Imagine your website as a massive library – each page on your website represents a book full of valuable information, waiting to be explored by visitors (search engines and readers).

Now put yourself in your visitor’s shoes. Without a proper indexing system, they can never find their way from one book to the next. In fact, they might never even be able to find the one book they were looking for in the first place!

That’s where internal linking comes in.

Internal linking, although highly underrated, is a crucial aspect of SEO that you should optimize. It significantly determines whether your pages get crawled and indexed by search engines, and whether your readers can fully explore and enjoy your website.

But we all know how tricky internal linking can be – it is time-consuming and often confusing. However, it doesn’t have to be that way, especially if you know the right way to do it and what tools to use.

In this post, you will learn what internal linking is, why it’s important, and how to do it – the right way.

What Are Internal Links?

Internal links are hyperlinks that point from one page to another within the same domain. They’re like the connective tissue of your website, guiding users and search engines through all your pages and posts.

For website visitors, internal links enhance user experience by providing further reading options or directing them to important information. For instance, a blog post about “The Best Running Shoes” might include internal links to related articles like “How to Choose Running Shoes” or product pages for recommended shoes. It keeps users engaged and encourages them to explore more of your site.

For search engines, internal links help them discover new pages on your site, which speeds up the crawling and indexing process. If search engines don’t know your page exist, this page in question will never have a chance of appearing on search results, let alone rank and bring you traffic.

But more on the importance of internal linking later.

Types of Internal Links

Now that you know what internal links are, you should also know that not all internal links are one and the same.

There are three types of internal links:

1. Contextual Internal Links

Contextual internal links are links within the body of a content, linking relevant texts within articles to other pages on the site. They provide easy access to additional information by connecting readers to related content within a website.

Contextual links typically use anchor text that is colored differently than the surrounding text. This distinct visual cue helps readers identify the linked text and encourages them to navigate to other relevant pages on the website.

For example, a blog post about healthy eating might have certain phrases that link to related recipes or nutritional guides. These are contextual links.

contextual internal links
Contextual internal links

2. Navigational Internal Links

Navigational internal links are like the signposts on a website, guiding visitors to major sections or pages. They’re often found in menus, including the header or sidebar.

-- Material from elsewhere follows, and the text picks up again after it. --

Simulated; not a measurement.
{"material": "amorphous SiO₂/largely crystalline HfO₂ with an oxide layer of 50% Li and 50% Sn, at 3.6×10¹⁴ cations/cm²", "family": "thinner and thicker dipole layers between amorphous silica and largely crystalline hafnia", "design": {"dopant": "Sn", "codopant": "Li", "share": 50, "cations": 4}, "added_cations_1e14_per_cm2": {"Li": 1.81, "Sn": 1.81}, "method": "Learned potentials made this structure. NEP89 quenched the two films, and PET-MAD relaxed them, and then, with every mass set to 25 u, melted the middle of the stack at 5000 K, held it at 3200 K for 4.5 ps, cooled it to 1400 K in 9 ps and then to 100 K, and relaxed it. r²SCAN at 500 eV (PAW, Γ point, dipole correction) then relaxed it for up to 12 steps, towards 0.12 eV/Å. Atoms tagged 0 stayed where the potentials put them, and those tagged 2 moved as one body. The undoped stacks' and crystalline oxides' values were calculated beforehand in the DFT code, with the same PAW files. A threshold shift is the vacuum step of a blank, which is the same stack with a layer of HfO₂, less this stack's. The blank's layer has as many cations as this one. What HSE06 adds to the blank is taken from a blank with eight. No cell was tested for whether bonds still join the silica to the hafnia.", "check_against_measurements": "At this dose the method failed its check. With La, Al and Y, mean shifts from the blank were 0.165 V off, where predicting no shift gives 0.166, though the three came out in the measured order. From the stack with no layer, which wasn't the check's zero, they were 0.05 V off. The measured values were interpolated or scaled from other doses, and the other elements and quantities are unchecked at this one. No measured shift was compared for Li. No measured shift was compared for Sn.", "limits": "There is no silicon channel, gate metal or fixed charge, and the layer was put at the interface by hand. The potentials have no explicit long-range electrostatics. PET-MAD's energies favour large dipoles more than r²SCAN's do, so it probably exaggerates differences between layers. The slab's free faces can set its gap. The melt's height is fixed by an assumed volume for each oxide, which the added thickness mostly repeats.", "note": "This is one small glass. Its step scatters from glass to glass by 0.6 to 1.2 V, depending on the layer, so only the mean of many is a prediction. A state's shares are as the DFT code divides it among the atoms, and another division would give other shares.", "zero_of_the_shifts": "The blank only adds HfO₂ to HfO₂, which should shift nothing, yet its vacuum step lies 0.21 ± 0.05 V from that of the stack with no layer, for an unknown cause. So the zero of these shifts is unsure by about that much, and those from the blank were mostly more negative than the measured ones.", "threshold_shift_of_all_cells_V": {"mean": -0.306, "standard_error": 0.077, "cells": 124, "mean_from_the_stack_with_no_layer": -0.094}, "r2SCAN": {"vacuum_step_hafnia_less_silica_eV": -0.615, "slab_gap_eV": 3.201, "highest_filled_state_shares": {"O": 0.94, "Si": 0.0, "Hf": 0.05, "Li": 0.0, "Sn": 0.0}, "lowest_empty_state_shares": {"O": 0.58, "Si": 0.04, "Hf": 0.07, "Li": 0.01, "Sn": 0.3}, "threshold_shift_V": -0.728, "largest_force_left_eV_per_angstrom": 0.065, "dopants": {"Li": {"effective_coordination_number": 3.51, "oxygen_bond_angstrom": 1.962, "share_of_its_oxygens_on_Si": 0.71, "share_of_its_oxygens_on_Hf": 0.57}, "Sn": {"effective_coordination_number": 4.79, "oxygen_bond_angstrom": 1.999, "share_of_its_oxygens_on_Si": 0.8, "share_of_its_oxygens_on_Hf": 0.4}}, "Si_O_Si_bridges": 42, "oxygens_on_one_Si": 12, "O_O_bonds": 0}, "structure_from_the_learned_potentials": {"cell_angstrom": [10.5, 10.5, 27.0], "elements": "O O O O O Si Si O Si Si Si O Si Si O O O Si O Si Si O O Si Si Si O O O O O Si O O O O O O O O Si O O O Si O O O O O O O O Si O O O Si Si O Si Si Si O Si O Si O O O O O Hf O O O Hf O Hf O O O O O O O Hf O O O Hf Hf O O O O Hf O O O O O O Hf Hf O Hf O Hf O O Hf O O Hf Hf O O Hf O Hf O Hf O Hf O Hf O O Hf O Hf O O Hf O O O O O O O Hf Hf Li O O Li Sn O O O Sn", "tags": "101011000000111100101101001100010011001110100001010111001011010010110110211222221212112212212221212111111112222111222112211211122212121221211211111111111", "positions_angstrom": [[9.87, 7.408, 10.554], [6.463, 9.793, 5.029], [8.215, 5.681, 11.926], [7.145, 3.904, 5.41], [6.012, 4.356, 12.207], [9.39, 0.776, 8.819], [5.062, 9.721, 5.867], [4.737, 3.018, 5.953], [2.286, 0.317, 5.947], [1.471, 7.931, 7.216], [6.609, 5.971, 8.302], [3.157, 4.156, 7.683], [9.504, 8.251, 14.712], [9.579, 5.852, 10.957], [1.23, 8.088, 8.808], [5.184, 9.827, 14.572], [5.326, 6.929, 7.928], [5.747, 4.28, 6.145], [2.527, 9.736, 13.554], [3.699, 2.698, 7.143], [0.356, 8.65, 10.04], [4.712, 2.928, 10.741], [3.79, 0.089, 5.311], [4.737, 3.334, 12.276], [8.681, 3.822, 5.978], [6.807, 9.943, 8.296], [9.994, 9.97, 9.606], [2.496, 5.227, 10.166], [4.597, 8.189, 5.757], [6.177, 4.528, 7.696], [0.676, 4.201, 8.322], [3.833, 1.977, 9.801], [8.748, 3.639, 7.598], [8.982, 10.395, 5.09], [7.874, 8.386, 14.443], [6.554, 5.895, 9.917], [1.889, 9.407, 6.658], [8.011, 6.479, 7.582], [9.761, 2.205, 9.525], [7.759, 0.676, 8.796], [2.162, 4.142, 9.013], [4.516, 2.015, 8.362], [3.96, 0.485, 10.368], [9.978, 0.842, 7.306], [9.97, 1.032, 5.69], [5.452, 10.163, 7.406], [8.366, 7.775, 5.267], [2.348, 2.628, 9.691], [2.732, 6.909, 6.964], [1.412, 9.057, 11.193], [0.962, 0.732, 5.083], [4.527, 1.999, 13.217], [4.158, 8.846, 11.606], [2.605, 8.786, 12.261], [9.45, 2.54, 5.331], [2.49, 1.681, 6.82], [6.227, 6.963, 12.426], [7.912, 9.303, 5.608], [5.107, 9.991, 10.929], [6.138, 9.464, 9.762], [9.066, 6.73, 6.322], [6.583, 5.697, 11.492], [4.341, 6.862, 6.618], [4.889, 5.607, 5.713], [5.535, 0.737, 13.754], [9.337, 5.275, 5.64], [9.732, 3.689, 8.846], [5.94, 0.084, 12.244], [0.046, 7.358, 6.652], [2.583, 7.24, 12.742], [9.124, 4.882, 9.753], [7.828, 9.237, 7.242], [9.757, 9.418, 20.431], [7.564, 9.704, 17.124], [2.83, 1.494, 15.792], [0.37, 0.668, 20.151], [7.089, 7.667, 21.522], [5.937, 2.417, 21.961], [4.498, 2.416, 20.442], [3.129, 9.409, 21.904], [9.712, 9.384, 18.394], [0.685, 5.918, 21.967], [0.22, 5.118, 11.749], [5.938, 5.921, 21.961], [6.401, 1.66, 14.741], [10.258, 0.716, 16.206], [7.089, 4.168, 21.527], [3.128, 5.912, 21.915], [4.394, 9.264, 18.294], [0.371, 4.166, 20.155], [9.754, 2.418, 20.434], [2.934, 7.74, 17.731], [3.092, 0.666, 19.956], [5.618, 4.166, 20.145], [3.129, 2.408, 21.92], [5.092, 0.638, 16.892], [9.756, 5.918, 20.43], [4.438, 2.574, 18.239], [0.686, 2.415, 21.971], [1.515, 5.068, 14.113], [9.693, 2.508, 18.376], [2.285, 9.542, 16.759], [9.781, 7.663, 16.218], [2.455, 3.249, 14.691], [0.38, 5.648, 15.709], [6.664, 7.32, 17.188], [1.215, 0.327, 14.943], [5.619, 7.664, 20.136], [4.5, 5.914, 20.441], [3.095, 7.654, 19.955], [8.376, 2.421, 21.899], [8.544, 7.814, 17.837], [6.54, 4.377, 17.363], [4.079, 5.897, 18.218], [1.837, 7.663, 21.54], [1.836, 4.163, 21.547], [8.345, 4.168, 19.942], [9.279, 5.934, 18.308], [5.398, 5.813, 16.567], [8.345, 0.672, 19.942], [7.086, 0.668, 21.525], [1.487, 3.977, 16.321], [3.16, 0.716, 17.704], [8.376, 9.418, 21.892], [2.846, 3.88, 17.861], [1.198, 1.998, 13.898], [8.996, 0.697, 17.655], [3.093, 4.155, 19.963], [0.686, 9.415, 21.968], [4.502, 9.414, 20.433], [4.276, 7.635, 16.149], [1.838, 0.664, 21.542], [1.58, 6.479, 17.121], [0.373, 7.668, 20.146], [8.517, 4.029, 17.741], [5.938, 9.418, 21.954], [8.377, 5.921, 21.894], [1.95, 2.208, 18.219], [8.347, 7.665, 19.939], [6.356, 5.542, 14.842], [9.254, 4.606, 15.988], [5.616, 0.668, 20.14], [5.773, 2.494, 16.53], [5.71, 9.249, 16.617], [3.409, 8.881, 14.945], [7.56, 2.115, 17.219], [3.436, 4.134, 12.84], [5.559, 8.562, 13.094], [2.071, 5.464, 12.163], [4.178, 4.02, 16.048], [9.718, 6.719, 13.992], [10.447, 9.377, 14.182], [7.689, 6.47, 13.862]]}, "structure_after_r2SCAN": {"cell_angstrom": [10.5, 10.5, 27.0], "elements": "O O O O O Si Si O Si Si Si O Si Si O O O Si O Si Si O O Si Si Si O O O O O Si O O O O O O O O Si O O O Si O O O O O O O O Si O O O Si Si O Si Si Si O Si O Si O O O O O Hf O O O Hf O Hf O O O O O O O Hf O O O Hf Hf O O O O Hf O O O O O O Hf Hf O Hf O Hf O O Hf O O Hf Hf O O Hf O Hf O Hf O Hf O Hf O O Hf O Hf O O Hf O O O O O O O Hf Hf Li O O Li Sn O O O Sn", "tags": "101011000000111100101101001100010011001110100001010111001011010010110110211222221212112212212221212111111112222111222112211211122212121221211211111111111", "positions_angstrom": [[10.022, 7.442, 10.585], [6.463, 9.793, 5.029], [8.401, 5.726, 11.902], [7.145, 3.904, 5.41], [6.209, 4.422, 12.139], [9.402, 0.783, 8.828], [5.062, 9.721, 5.867], [4.737, 3.018, 5.953], [2.286, 0.317, 5.947], [1.471, 7.931, 7.216], [6.609, 5.971, 8.302], [3.157, 4.156, 7.683], [9.852, 8.427, 14.54], [9.732, 5.868, 10.912], [1.274, 8.12, 8.801], [5.554, 9.98, 14.469], [5.326, 6.929, 7.928], [5.747, 4.28, 6.145], [2.83, 9.772, 13.494], [3.699, 2.698, 7.143], [0.46, 8.71, 10.058], [4.828, 3.01, 10.669], [3.79, 0.089, 5.311], [4.936, 3.425, 12.198], [8.681, 3.822, 5.978], [6.807, 9.943, 8.296], [10.042, 9.997, 9.62], [2.573, 5.282, 10.094], [4.597, 8.189, 5.757], [6.177, 4.528, 7.696], [0.676, 4.201, 8.322], [3.886, 2.032, 9.823], [8.748, 3.639, 7.598], [8.982, 10.395, 5.09], [8.193, 8.517, 14.362], [6.637, 5.968, 9.916], [1.889, 9.407, 6.658], [8.011, 6.479, 7.582], [9.756, 2.221, 9.527], [7.771, 0.676, 8.786], [2.173, 4.158, 9.007], [4.516, 2.015, 8.362], [4.042, 0.549, 10.406], [9.978, 0.842, 7.306], [9.97, 1.032, 5.69], [5.452, 10.163, 7.406], [8.366, 7.775, 5.267], [2.394, 2.671, 9.731], [2.732, 6.909, 6.964], [1.564, 9.163, 11.151], [0.962, 0.732, 5.083], [4.785, 2.107, 13.159], [4.322, 8.859, 11.555], [2.777, 8.827, 12.199], [9.45, 2.54, 5.331], [2.49, 1.681, 6.82], [6.48, 7.068, 12.432], [7.912, 9.303, 5.608], [5.209, 10.044, 10.9], [6.186, 9.442, 9.735], [9.066, 6.73, 6.322], [6.764, 5.793, 11.494], [4.341, 6.862, 6.618], [4.889, 5.607, 5.713], [5.853, 0.878, 13.637], [9.337, 5.275, 5.64], [9.734, 3.7, 8.845], [6.132, 0.177, 12.118], [0.046, 7.358, 6.652], [2.671, 7.281, 12.622], [9.177, 4.939, 9.717], [7.828, 9.237, 7.242], [10.341, 9.57, 20.296], [8.054, 9.839, 17.052], [3.249, 1.643, 15.683], [0.954, 0.82, 20.016], [7.673, 7.82, 21.386], [6.522, 2.57, 21.826], [5.082, 2.568, 20.306], [3.713, 9.561, 21.768], [10.245, 9.524, 18.256], [1.269, 6.07, 21.832], [0.366, 5.055, 11.636], [6.522, 6.073, 21.826], [6.797, 1.82, 14.524], [10.728, 0.838, 16.132], [7.674, 4.32, 21.392], [3.712, 6.065, 21.78], [4.949, 9.423, 18.158], [0.955, 4.318, 20.019], [10.339, 2.57, 20.298], [3.456, 7.899, 17.613], [3.676, 0.818, 19.821], [6.202, 4.318, 20.01], [3.713, 2.56, 21.785], [5.609, 0.802, 16.719], [10.34, 6.07, 20.294], [4.976, 2.707, 18.099], [1.27, 2.567, 21.836], [1.748, 5.147, 14.032], [10.196, 2.663, 18.238], [2.814, 9.696, 16.639], [10.212, 7.829, 16.029], [2.818, 3.398, 14.653], [0.77, 5.84, 15.658], [7.19, 7.444, 17.033], [1.626, 0.465, 14.834], [6.203, 7.816, 20.0], [5.085, 6.066, 20.305], [3.679, 7.806, 19.82], [8.961, 2.574, 21.764], [9.064, 7.967, 17.713], [7.02, 4.526, 17.286], [4.575, 6.039, 18.089], [2.422, 7.815, 21.405], [2.42, 4.315, 21.412], [8.93, 4.32, 19.807], [9.874, 6.083, 18.139], [5.894, 5.961, 16.469], [8.929, 0.824, 19.806], [7.67, 0.821, 21.389], [1.93, 4.207, 16.299], [3.69, 0.875, 17.578], [8.961, 9.571, 21.756], [3.377, 4.028, 17.764], [1.587, 2.147, 13.818], [9.468, 0.847, 17.569], [3.677, 4.308, 19.828], [1.271, 9.568, 21.833], [5.086, 9.566, 20.298], [4.795, 7.778, 16.017], [2.422, 0.816, 21.407], [2.068, 6.76, 16.939], [0.958, 7.821, 20.011], [8.998, 4.172, 17.621], [6.522, 9.57, 21.819], [8.962, 6.074, 21.758], [2.492, 2.362, 18.13], [8.932, 7.818, 19.804], [6.802, 5.525, 14.739], [9.642, 4.785, 15.843], [6.2, 0.82, 20.004], [6.276, 2.66, 16.361], [6.216, 9.397, 16.479], [3.838, 9.049, 14.897], [8.078, 2.278, 17.01], [3.651, 4.244, 12.749], [5.918, 8.714, 13.029], [2.196, 5.492, 12.088], [4.634, 4.156, 15.929], [10.058, 6.911, 13.797], [10.735, 9.608, 14.03], [8.052, 6.588, 13.8]]}, "run_times": ["melt and quench of 2 cells with the learned potential PET-MAD, 64 runs (153 atoms): 2,410 to 6,810 s each on 4 vCPUs (AMD EPYC, Intel Xeon).", "r²SCAN relaxation, 128 runs (153 atoms): 100 to 807 s each on 16 vCPUs (AMD EPYC, Intel Xeon).", "HSE06 single point, 4 runs (153 atoms): 536 to 932 s each on 16 vCPUs (AMD EPYC, Intel Xeon)."]}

navigational internal links
Navigational internal links

Most websites include their key pages on their header menu so users can easily access those pages. Some typical pages you’ll see are:

  • Blog & Blog Categories
  • Product Categories
  • About Us
  • Pricing

The header will also always include the homepage link so users can easily go back to the main page no matter where they are currently on the website.

3. Footer Internal Links

Footer internal links sit at the bottom of every page and typically include links to privacy policies, terms of use, sitemaps, and contact pages.

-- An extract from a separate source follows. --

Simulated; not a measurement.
{"molecule": "TaCl(OEt)", "what": "How chloro(ethoxo)tantalum ionises, takes up an electron and breaks into ions, in the gas", "formula": "C2H5ClOTa", "ligands": {"OEt": "ethoxo"}, "about": "Each species is calculated as one molecule in vacuum, in its lowest form found. Molecules are chosen to fill series, and some have never been made.", "series": ["The ions of MCl(OEt), in the gas", "The ions of TaClX, in the gas", "The ions of TaClₙ(OEt), in the gas", "The ions of TaCl₂₋ₙ(OEt)ₙ, in the gas", "Ions by the loss of Cl from MCl(OEt), in the gas", "Ions by the loss of Cl from TaClX, in the gas", "Ions by the loss of Cl from TaClₙ(OEt), in the gas", "Ions by the loss of OEt from MCl(OEt), in the gas", "Ions by the loss of X from TaClX, in the gas", "Ions by the loss of OEt from TaClₙ(OEt), in the gas"], "method": {"program": "PySCF 2.15.1, with density fitting. Our own code converges most of its orbitals, by direct minimisation, moves the atoms, and does some of its sums in a faster order.", "structures": "Relaxed in ωB97X-D3(BJ) and def2-TZVP (def2-SVP on C and H past 12 atoms), with core potentials beyond Kr, and with diffuse s and p functions for an anion. Differences of its forces gave the harmonic vibrations.", "search": "A neutral's shapes, conformers and spins were searched with the learned potential OrbMol-v2, and then with DFT. Each ion was relaxed in its likely spins, first in def2-SVP, from the neutral's structure, from forms that the potential proposed and, with up to 8 atoms, from stretched and bent ones. It's the lowest form that any start reached, even if its bonds changed. Other isomers weren't searched for, and may lie lower.", "energies": "Differences of single points on those structures, with all electrons and scalar relativity (X2C), in x2c-TZVPPall with diffuse s, p and d functions (on H, x2c-TZVPall with a diffuse s). Each electronic state is the lowest found in ωB97X-D3(BJ), and the other methods start from it. Open shells are unrestricted, and so is a singlet where that was 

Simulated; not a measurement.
{"formula": "Sc2O2S", "space_group": "P6_3/mmc", "property": "Seebeck coefficient against doping and temperature", "of": {"carriers": "electrons"}, "method": {"name": "Boltzmann equation at a constant relaxation time, on r²SCAN's bands with spin–orbit coupling", "program": "The DFT code and BoltzTraP2 26.3.1"}, "notes": ["BoltzTraP2 interpolated the bands from 79 k-points that symmetry leaves distinct, and misses further points near the edges by about 2 meV.", "Each mass is that of one parabolic band with as many electrons and the same conductivity or Seebeck coefficient.", "The values without an axis are for grains of all orientations side by side.", "While one sign of carrier conducts, the coefficient depends on how the relaxation time changes with energy, and not on its length. The second set of values has scattering in proportion to the density of states, which in doped crystals missed measurements by more, nearly always falling short, and sometimes had the wrong sign.", "The highest power factor is sought among the dopings of 10¹⁷ to 10²¹ per cm³ that give the coefficient the carriers' own sign, and leave the Fermi level within 0.5 eV of the gap.", "Doping only moves the Fermi level in the static crystal's bands, which is crude at 10²¹ per cm³. Phonon drag and polarons are left out, and whether the crystal can be so doped or so heated isn't calculated.", "The remaining notes are on the crystal's structure and ground state.", "The gap in r²SCAN is typically 20 to 30% too narrow, by our tests."], "caution": "Some of these results are doubtful; see the notes after them.", "structure": {"cell": {"a": 3.528, "c": 12.543}, "sites": [["Sc", "4f", "1/3", "2/3", 0.1065], ["O", "4f", "1/3", "2/3", 0.5652], ["S", "2b", 0, 0, 0.25]], "relaxed_in": "r²SCAN", "starting_structure": "a measured one from the Crystallography Open Database"}, "values": {"net_doping_per_cm3": [1e+18, 1e+19, 1e+20, 1e+21], "seebeck_coefficient_microvolt_per_K": {"300 K": [-530, -333, -152, -40], "600 K": [-620, -422, -230, -78], "900 K": [-673, -475, -280, -110]}, "seebeck_coefficient_with_scattering_by_density_of_states_microvolt_per_K": {"300 K": [-481, -286, -112, -17], "600 K": [-570, -372, -183, -39], "900 K": [-619, -421, -227, -61]}, "seebeck_coefficient_by_axis_microvolt_per_K": {"a": {"300 K": [-532, -335, -153, -41], "600 K": [-621, -423, -231, -80], "900 K": [-674, -476, -282, -113]}, "c": {"300 K": [-525, -328, -149, -39], "600 K": [-617, -420, -228, -72], "900 K": [-667, -469, -274, -99]}}, "conductivity_over_relaxation_time_1e18_per_ohm_m_s": {"300 K": [0.034, 0.34, 3.3, 29], "600 K": [0.033, 0.33, 3.2, 28], "900 K": [0.031, 0.31, 3.0, 27]}, "conductivity_over_relaxation_time_by_axis_1e18_per_ohm_m_s": {"a": {"300 K": [0.039, 0.39, 3.9, 34], "600 K": [0.038, 0.38, 3.7, 33], "900 K": [0.036, 0.36, 3.5, 32]}, "c": {"300 K": [0.024, 0.24, 2.3, 19], "600 K": [0.022, 0.22, 2.2, 19], "900 K": [0.021, 0.21, 2.0, 17]}}, "fermi_level_above_the_conduction_band_bottom_eV": {"300 K": [-0.09, -0.03, 0.05, 0.25], "600 K": [-0.24, -0.12, 0.01, 0.24], "900 K": [-0.42, -0.24, -0.05, 0.22]}, "conductivity_mass_in_electron_masses": {"300 K": [0.83, 0.83, 0.84, 0.97], "600 K": [0.86, 0.87, 0.88, 0.99], "900 K": [0.91, 0.92, 0.93, 1.0]}, "seebeck_mass_in_electron_masses": {"300 K": [1.3, 1.3, 1.3, 1.3], "600 K": [1.3, 1.3, 1.3, 1.4], "900 K": [1.3, 1.3, 1.3, 1.3]}, "highest_power_factor_over_relaxation_time_1e10_W_per_m_K2_s": {"300 K": 7.8, "600 K": 21, "900 K": 35}, "doping_at_that_power_factor_per_cm3": {"300 K": 1e+20, "600 K": 3e+20, "900 K": 5e+20}, "seebeck_coefficient_at_that_power_factor_microvolt_per_K": {"300 K": -127, "600 K": -144, "900 K": -149}, "gap_of_these_bands_eV": 2.33}, "ground_state": {"method": "r²SCAN", "program": "dft", "energy_above_hull_meV_per_atom": 0, "magnetic_order": "none"}, "notes_on_the_results": {"notes": ["The bands have a gap of 2.33 eV, against a gap of 2.36 eV without spin–orbit coupling.", "Within 0.3 eV of their bottom, the conduction bands have minima at K (2 valleys). Valleys with a barrier of under 15 meV between them count as one."], "on_the_method": {"known_error": "In our only tests with gaps over 1 eV in r²SCAN, on three oxides and TiCoSb, whose gaps reach 2.2 eV, it fell short of all 14 measured coefficients, typically by a third."}}, "run_times": {"this_property": ["r²SCAN+SOC single point with band energies, 2 runs (10 atoms, 98 k-points): 12 s (bands at 32 k-points) and 14 s (bands at 74 k-points) on 16 vCPUs (AMD EPYC).", "r²SCAN+SOC single point with band energies (10 atoms, 98 k-points, bands at 13 k-points): 13 s on 4 vCPUs (AMD EPYC).", "BoltzTraP2, band interpolation and Boltzmann transport (10 atoms, 12 bands, 79 irreducible k-points): 6 s on 4 vCPUs (Intel Xeon).", "BoltzTraP2, band interpolation and search for valleys (10 atoms, 12 bands, 79 irreducible k-points): 3 s on 4 vCPUs (Intel Xeon).", "Together these used 8.4 vCPU-minutes."]}}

Similar to the navigational links, footer links act as a safety net for navigation, ensuring users can find essential information regardless of where they are on your site.

footer links
Footer internal links

Why Are Internal Links Important?

So, why should you care about internal linking? How do they benefit you?

Here are 3 reasons why internal links are important:

1. Improves Your Rankings & Traffic

Internal links do wonders for your site’s search engine optimization (SEO). They help search engines discover new pages on your site, allowing them to navigate and index your content more effectively. This ensures all your pages get indexed faster and show up on search results.

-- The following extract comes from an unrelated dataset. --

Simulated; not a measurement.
{"formula": "Ni0.5Zn0.5CO3", "space_group": "R-3c", "property": "random alloy", "of": {"alloy": "Ni1-xZnxCO3", "x": 0.5}, "method": {"name": "r²SCAN+U (U = 2.4 eV on Ni) on a special quasirandom cell of 80 atoms, at 0 K and without the entropy of mixing; the gap is HSE06's without spin–orbit coupling, from that cell's highest filled level to its lowest empty one", "program": "The DFT code, and icet 4.0 for the arrangement", "known_error": "In our tests on 44 magnetic insulators of 3d metals, HSE06 missed the measured gap, mostly an edge of absorption, by 0.7 eV on average, and was usually too wide."}, "notes": ["The gap is that of one small arrangement, whose outermost levels may lie on a few atoms, so it can differ in a larger cell.", "r²SCAN+U can choose the wrong magnetic order for an end member, or give one to a crystal that really has none.", "The distances are means over each shared site's 6 nearest atoms."], "structure": {"cell": {"a": 4.629, "c": 14.831}, "sites": [[{"Ni": 0.5, "Zn": 0.5}, "6b", 0, 0, 0], ["C", "6a", 0, 0, 0.25], ["O", "18e", 0.2775, 0, 0.25]], "relaxed_in": "r²SCAN+U", "starting_structure": "one between the relaxed NiCO3 and ZnCO3, both begun in the structure of NiCO3, which is a measured one from the Crystallography Open Database"}, "values": {"band_gap_eV": 5.27, "mixing_energy_meV_per_atom": 0.7, "interaction_parameter_eV_per_shared_site": 0.014, "formation_energy_eV_per_atom": -1.584, "net_spin_moment_μB_per_atom": 0.0, "mean_sizes_of_spin_moments_in_atomic_spheres_μB": {"Ni": 1.73}, "density_g_per_cm3": 4.42, "volume_Å3_per_atom": 9.17, "volume_above_vegards_law_percent": 0.0, "mean_nearest_neighbour_distances_Å": {"Ni–O": 2.08, "Zn–O": 2.1}}, "ground_state": {"method": "r²SCAN+U", "program": "dft", "energy_above_hull_meV_per_atom": 1}, "notes_on_the_results": {"notes": ["The cell's spins were started in the antiferromagnetic order that was found for NiCO3. No other start was tried, so a lower state may exist, and a real alloy's spins may be disordered. The mixing energy is taken from each end member's own lowest state, which for ZnCO3 has no moments.", "The structure is the supercell's average, in NiCO3's symmetry, and the atoms lie up to 0.03 Å from its sites. A learned potential took the relaxation's first steps, and DFT finished it.", "The formation energy is relative to Ni's fitted energy, hcp Zn, graphite and O₂'s fitted energy."]}, "run_times": {"this_property": ["r²SCAN+U single point, 11 runs: from 6 s (10 atoms, 100 k-points, light settings) to 21 s (10 atoms, 448 k-points, spin-polarised) on 4 vCPUs (AMD EPYC), summing to 2.0 min.", "r²SCAN+U relaxation (10 atoms, 100 k-points, spin-polarised, 6 steps): 12 s on 4 vCPUs (AMD EPYC).", "r²SCAN+U single point with band energies, 2 runs (10 atoms, 448 k-points, spin-polarised): 8 s (bands at 67 k-points) and 11 s (bands at 140 k-points) on 16 vCPUs (AMD EPYC).", "The learned potential PET-MAD, first guess at the structure, which DFT may not use (10 atoms): 16 s on 4 vCPUs (Intel Xeon).", "r²SCAN single point, 2 runs (10 atoms): 4 s (100 k-points, spin-polarised) and 5 s (448 k-points) on 4 vCPUs.", "r²SCAN relaxation (10 atoms, 100 k-points, 5 steps): 15 s on 4 vCPUs (Intel Xeon).", "r²SCAN single point with band energies, 3 runs (10 atoms, 448 k-points): from 5 s (bands at 40 k-points) to 7 s (bands at 91 k-points) on 4 vCPUs, summing to 18 s.", "The learned potential PET-OMat, relaxations of the shaken end members, with the choice of their supercell (80 atoms): 37 s on 4 vCPUs (AMD EPYC).", "icet and the learned potential PET-OMat, search for a special quasirandom structure, and its relaxation to start DFT from (80 atoms): 23 s on 4 vCPUs (AMD EPYC).", "r²SCAN+U relaxation (80 atoms, 18 k-points, spin-polarised, 5 steps): 76 s on 16 vCPUs (AMD EPYC).", "r²SCAN+U single point (80 atoms, 60 k-points, spin-polarised): 10 min on 16 vCPUs (Intel Xeon).", "r²SCAN+U single point with band energies, 2 runs (80 atoms, 60 k-points, spin-polarised): 4.3 min (bands at 16 k-points) and 7.7 min (bands at 65 k-points) on 16 vCPUs (Intel Xeon).", "HSE06 single point with band energies (80 atoms, 8 k-points, bands at 1 k-point, spin-polarised): 4.0 min on 32 vCPUs (Intel Xeon).", "Together these used 8.7 vCPU-hours.", "Its runs, timed or not, include those on its pure end members."]}}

Also, by linking related content, you signal to search engines that there’s more valuable information on your site. It shows that your site has depth and value in a specific subject area. This builds up your topical authority, which leads to better rankings in search results.

2. Enhances User Experience

Additionally, internal links make your website easier to navigate. They guide visitors through your site, leading them from one piece of content to another. This not only keeps people on your site longer (reducing bounce rates!) but also makes it more likely they’ll find the information they need.

What this also means is that it significantly increase page views on your website. When readers find links to topics they’re interested in, they’re more likely to click through and continue reading.

This reduction in bounce rates and positive user experience signal to search engines that your site is engaging and valuable. More page views also mean increased opportunities for conversions, whether that’s signing up for a newsletter or making a purchase.

3. Distributes Page Authority

Internal links also pass authority or “link juice” from one page to another within your website.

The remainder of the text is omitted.